Logics with Concrete Domains: First-Order Properties, Abstract Expressive Power, and (Un)Decidability

Abstract

Concrete domains have been introduced in description logic (DL) to enable reference to concrete objects (such as numbers) and predefined predicates on these objects (such as numerical comparisons) when defining concepts. The primary research goal in this context was to find restrictions on the concrete domain such that its integration into certain DLs preserves decidability or tractability. In this article, we complement these investigations by studying the abstract expressive power of both first-order and description logics extended with concrete domains, i.e., we analyze which classes of first-order interpretations can be expressed using these logics, compared to what their counterparts without concrete domains can express.

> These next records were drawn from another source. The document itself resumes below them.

Computed values

We ran DFT-r2SCAN on the (100) Cu3Al5 surface (space group C2/m) (13.9 Å thick layer) and found that its average nearest-neighbor distance is 2.544 Å, its slab thickness between the outermost nuclei is 13.17 Å and its shortest nearest-neighbor distance is 2.496 Å.
We ran DFT-PBEsol on a (111) film of Ag3ZnIn8 (about 11 Å thick, with Al for the outermost In) and found that its average nearest-neighbor distance is 2.762 Å, its thickness t measured between outermost atomic centres is 8.498 Å and its distance from a substituted site to the nearest host atom in the film is 2.682 Å.
We ran DFT-r2SCAN on the (101) Sr6Sb3O2 surface (space group I4/mmm) (9.7 Å thick layer) and found that its average nearest-neighbor distance is 2.704 Å, its slab thickness between the outermost nuclei is 8.959 Å and its shortest nearest-neighbor distance is 2.363 Å.
We ran DFT-PBEsol on the (001) CoNiSi surface (space group Pnma) (10.5 Å thick layer) and found that its average nearest-neighbor distance is 2.268 Å, its slab thickness between the outermost nuclei is 9.344 Å and its shortest nearest-neighbor distance is 2.185 Å.
When the (100) RhNi3 surface (space group Pmmn) (8.2 Å thick layer) is calculated with DFT-r2SCAN, the average nearest-neighbor distance is 2.488 Å, the slab thickness between the outermost nuclei is 6.128 Å and the shortest nearest-neighbor distance is 2.483 Å.
We ran DFT-r2SCAN on the (100) surface of AuAg2In (space group I-4m2) (8.3 Å film) and found that its average nearest-neighbor distance is 2.844 Å, its slab thickness between the outermost nuclei is 6.875 Å and its shortest nearest-neighbor distance is 2.817 Å.
When the (100) Pt4Si surface (space group P4/nmm) (5.9 Å thick layer) is calculated with DFT-r2SCAN, the average nearest-neighbor distance is 2.475 Å, the slab thickness between the outermost nuclei is 4.070 Å and the shortest nearest-neighbor distance is 2.391 Å.
When a (0001)-oriented film of Pd3Ni (ca. 9 Å thick, outermost palladium exchanged for zinc) is calculated with DFT-PBEsol, the average nearest-neighbor distance is 2.566 Å, the thickness t measured between outermost atomic centres is 6.374 Å and the distance from a substituted site to the nearest host atom in the film is 2.577 Å.
We ran DFT-r2SCAN on the (010) Nb11Mo surface (space group Cmmm) (20.8 Å thick layer) and found that its average nearest-neighbor distance is 2.796 Å, its slab thickness between the outermost nuclei is 18.54 Å and its shortest nearest-neighbor distance is 2.722 Å.
We ran DFT-r2SCAN on the (100) surface of KNi2Sb2P2 (space group Immm) (15.7 Å film) and found that its average nearest-neighbor distance is 2.439 Å, its slab thickness between the outermost nuclei is 14.40 Å and its shortest nearest-neighbor distance is 2.124 Å.
We ran DFT-HSE06 on the (11-20) surface of FrLuSe2 (space group R-3m) (4.1 Å film) and found that its average nearest-neighbor distance is 2.967 Å, its slab thickness between the outermost nuclei is 2.989 Å and its shortest nearest-neighbor distance is 2.690 Å.
When the (100) BaFeCoP2 surface (space group I-4m2) (3.7 Å thick layer) is calculated with DFT-PBEsol, the average nearest-neighbor distance is 2.346 Å, the slab thickness between the outermost nuclei is 3.542 Å and the shortest nearest-neighbor distance is 2.111 Å.
When the (10-10) CaIr2RhAl4 surface (space group R-3m) (6.1 Å thick layer) is calculated with DFT-r2SCAN, the average nearest-neighbor distance is 2.519 Å, the slab thickness between the outermost nuclei is 8.565 Å and the shortest nearest-neighbor distance is 2.407 Å.
We ran DFT-PBEsol on a (11-20) film of Pt2PdTe6 (about 10 Å thick ({10-10} on the underlying hexagonal axes), with S for the outermost Te) and found that its average nearest-neighbor distance is 2.551 Å, its thickness t measured between outermost atomic centres is 8.245 Å and its distance from a substituted site to the nearest host atom in the film is 2.422 Å.
When the (110) V4MoPt5 surface (space group P4/mmm) (7.6 Å thick layer) is calculated with DFT-r2SCAN, the average nearest-neighbor distance is 2.594 Å, the slab thickness between the outermost nuclei is 5.620 Å and the shortest nearest-neighbor distance is 2.512 Å.
We ran DFT-r2SCAN on the (010) Hg3S2Se surface (space group Cc) (12.7 Å thick layer) and found that its average nearest-neighbor distance is 2.524 Å, its slab thickness between the outermost nuclei is 11.06 Å and its shortest nearest-neighbor distance is 2.488 Å.
When the (11-20) CoCuSn2 surface (space group P-6m2) (8.0 Å thick layer) is calculated with DFT-PBEsol, the average nearest-neighbor distance is 2.515 Å, the slab thickness between the outermost nuclei is 6.307 Å and the shortest nearest-neighbor distance is 2.351 Å.
When the (101) surface of Ti6CBi2 (space group I4/mmm) (9.7 Å film) is calculated with DFT-PBEsol, the average nearest-neighbor distance is 2.277 Å, the slab thickness between the outermost nuclei is 7.881 Å and the shortest nearest-neighbor distance is 2.042 Å.
We ran DFT-r2SCAN on the (11-20) Ti2Ru3Sb2 surface (space group R3m) (4.4 Å thick layer) and found that its average nearest-neighbor distance is 2.435 Å, its slab thickness between the outermost nuclei is 2.683 Å and its shortest nearest-neighbor distance is 2.281 Å.
When the (010) Y2IrNi surface (space group P21/m) (4.1 Å thick layer) is calculated with DFT-r2SCAN, the average nearest-neighbor distance is 2.532 Å, the slab thickness between the outermost nuclei is 2.021 Å and the shortest nearest-neighbor distance is 2.413 Å.
When the (11-20) surface of MgLaNi2P2 (space group P-3m1) (5.9 Å film) is calculated with DFT-r2SCAN, the average nearest-neighbor distance is 2.430 Å, the slab thickness between the outermost nuclei is 4.643 Å and the shortest nearest-neighbor distance is 2.251 Å.
We ran DFT-r2SCAN on the (101) Rb2VF2Br4 surface (space group I4/mmm) (11.6 Å thick layer) and found that its average nearest-neighbor distance is 2.394 Å, its slab thickness between the outermost nuclei is 9.032 Å and its shortest nearest-neighbor distance is 1.784 Å.
We ran DFT-r2SCAN on a (100) slab of CdSeO4 (cadmium selenate) (space group Pmn21) (9.9 Å thick layer) and found that its average nearest-neighbor distance is 1.752 Å, its slab thickness between the outermost nuclei is 9.204 Å and its shortest nearest-neighbor distance is 1.641 Å.
We ran DFT-r2SCAN on the (101) Hf2Au3 surface (space group P4/nmm) (10.2 Å thick layer) and found that its average nearest-neighbor distance is 2.788 Å, its slab thickness between the outermost nuclei is 9.441 Å and its shortest nearest-neighbor distance is 2.700 Å.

We demonstrate that, under natural conditions on the concrete domain D (which also play a role for decidability), extensions of first-order logic (FOL) or the well-known DL ALC with D share important formal characteristics with FOL, such as the compactness and the Löwenheim-Skolem properties. Nevertheless, these conditions do not ensure that the abstract expressive power of the extensions we consider is contained in that of FOL, though in some cases it is. To be more precise, we show, on the one hand, that unary concrete domains leave the abstract expressive power within FOL if we are allowed to introduce auxiliary predicates. As a by-product, we obtain (semi-)decidability results for some fragments of FOL extended with the concrete domains considered in this article. On the other hand, we show that the ability to express equality between elements of D , another condition employed in the context of showing decidability of ALC ( D ), is sufficient to push the abstract expressive power of most first-order fragments with concrete domains beyond that of FOL. While for such concrete domains D decidability is retained for ALC ( D ), we show that the availability of equality in D causes undecidability of the two-variable fragment of FOL( D ), although the two-variable fragment of FOL is decidable.